Still, that doesn’t mean that every attempt to make a fan-mod or sequel will go the same way…

Lessons for fans who want to make a fan-mod or sequel of a game:

  • Copying, decompiling, modding or in any way interfering with a game, or using game characters/names/concepts/images/sound/video etc without authorisation, opens you up to the risk of a lawsuit from the rights holder.  Don’t assume that you will be covered by a ‘fair use’ defence – that depends entirely on the law of your jurisdiction as well as what you actually do with the game (e.g. are you making a sequel for commercial or non-commercial purposes? Are you passing off aspects of the game as your own, rather than the rights holder’s?)

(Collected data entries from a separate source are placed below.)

Simulation summary

1. PdAuAg<sub>6</sub> [P4/mmm], -0.8% biaxial strain in the (001) plane: WC D(E) averaged from about 0.2 eV below to about 0.2 eV above E<sub>F</sub> 0.227 states/eV per atom
2. WMoSe<sub>2</sub>Te<sub>2</sub> [P-6m2]: rev-vdW-DF2 elastic stiffness coefficient c<sub>33</sub> 49.10 GPa, elastic stiffness coefficient c<sub>44</sub> 18.57 GPa
3. PdHfO<sub>3</sub> [R-3], +3% uniaxial strain along [0001], other dimensions held: GGA-PBE D(E) averaged from about 0.2 eV below to about 0.2 eV above E<sub>F</sub> 1.105 states/eV per atom, E<sub>strain</sub> 6.142 meV atom⁻¹, σ (uniaxial, tension positive) 4.941 GPa
4. Zr<sub>3</sub>NbTi<sub>4</sub>Si<sub>8</sub> [Pmm2], +2.4% biaxial strain in the (010) plane, other dimensions held: PET-MAD-S 1.6 (machine-learned potential) E<sub>strain</sub> 14.46 meV atom⁻¹, average in-plane stress (tensile positive) 5.298 GPa
5. W<sub>3</sub>Fe [R-3m]: PET-OMat-S (machine-learned potential) heat of formation 0.2 eV per atom
6. ScIn<sub>3</sub>Ga<sub>2</sub>As<sub>6</sub> [Cm]: PET-OMAD-S+D3(BJ) (machine-learned potential) (remark: without LO-TO splitting) ω<sub>max</sub>(Γ) 295 1/cm
7. TiVC<sub>2</sub> [P4/mmm]: RPBE volume per atom 10 Å³ per atom
8. H2NbBiO6 [R-3]: GGA-PBEsol electron effective mass m* 0.83 m_e
9. CdMnTe<sub>2</sub> [Cm], +0.75% biaxial strain in the (001) plane: mBJ largest single-site spin moment (m<sub>max</sub>) 4.327 μ_B
10. FeF3 [Pm-3m], +0.8% biaxial strain in the (001) plane: r²SCAN volume per atom 15 Å³ per atom [measured: unstrained FeF3 (R-3c): volume = 12.98 Å³/atom (diffraction)]
11. HfSi<sub>5</sub>C<sub>6</sub> [P3m1]: PET-OMat-S (machine-learned potential) volume per atom 11 Å³ per atom
12. GeBiIn<sub>3</sub>Te<sub>7</sub> [P3m1]: DFT-LDA D(E) averaged from about 0.4 eV below to about 0.4 eV above E<sub>F</sub> 0.315 states/eV per atom
13. Sr<sub>2</sub>ZrTiS<sub>6</sub> [P-3m1]: GGA-PBE lattice constant a 6.708 Å, lattice parameter c 6.101 Å, volumetric mass density 3.539 g/cm³, average nearest-neighbor distance 2.599 Å
14. In<sub>2</sub>SeS, atomically thin sheet: PBE0@PBE theoretical band-gap energy 3.2 eV
15. WSSe, atomically thin sheet, +1% uniaxial strain along a shortest lattice vector: r²SCAN (remark: doubtful) hole effective mass m<sub>h</sub>* harmonically averaged over directions 0.400 m_e
16. FePtNi<sub>6</sub> [Fm-3m], -2% biaxial strain in the (111) plane: MACE-MPA-0 (machine-learned potential) E<sub>strain</sub> 13.96 meV atom⁻¹, average in-plane stress (tensile positive) -10.00 GPa
17. KV<sub>2</sub>O<sub>5</sub> [Pmmn]: PBE+U volume per atom 15 Å³ per atom
18. GeBi<sub>3</sub>SbTe<sub>7</sub> [P3m1]: optB88-vdW heat of formation -0.2 eV per atom
19. TaNbRu<sub>2</sub> [P4/mmm], +0.8% biaxial strain in the (001) plane: GGA-PBEsol D(E) averaged from about 0.2 eV below to about 0.2 eV above E<sub>F</sub> 0.891 states/eV per atom, mean Fermi speed 3.784 10⁵ m/s, average in-plane stress (tensile positive) 2.393 GPa
20. NbSeTe [P-6m2], +0.75% shear strain between [11-20] and [0001]: DFT-LDA theoretical band-gap energy 0.0 eV
21. BaTiO<sub>3</sub> [Amm2]: r²SCAN electron effective mass m* 0.81 m_e [measured: BaTiO3 (P4mm): electron mass = 6.5 m_e (n-type)]
22. MnNbSe<sub>4</sub> [P-6m2]: DFT-LDA theoretical band-gap energy 0.0 eV
23. CsTi<sub>2</sub>P<sub>2</sub> [I4/mmm]: MS2 D(E) averaged from about 0.2 eV below to about 0.2 eV above E<sub>F</sub> 0.542 states/eV per atom
24. AuInO2 [R-3m]: GGA-PBEsol volume per atom 15 Å³ per atom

  • If you are in any doubt as to the legality of what you are proposing to do, have a chat with a friendly lawyer.  We don’t bite and some of us even like games…
  • Even if you don’t seek legal advice, the safe course is to seek the rights holder’s consent before you do anything – that’s the surest way to stave off a lawsuit.  The rights holder will be able to tell you whether or not it is happy for you to go ahead and, if so, on what terms. 
  • At that point, it’s down to you to get the best deal you can.  Again, if in doubt, have a chat.  Friendly developers or games business folk all may be able to give you a few pointers.  And, again, if in legal doubt, ask a lawyer.
  • But, if you don’t get the approval from the rights holder, for goodness’ sake don’t go ahead and make the game anyway.  You’ll just be back at square one and begging Mr Lawsuit to steamroller you.
  • That’s a positive note to end this post on, isn’t it?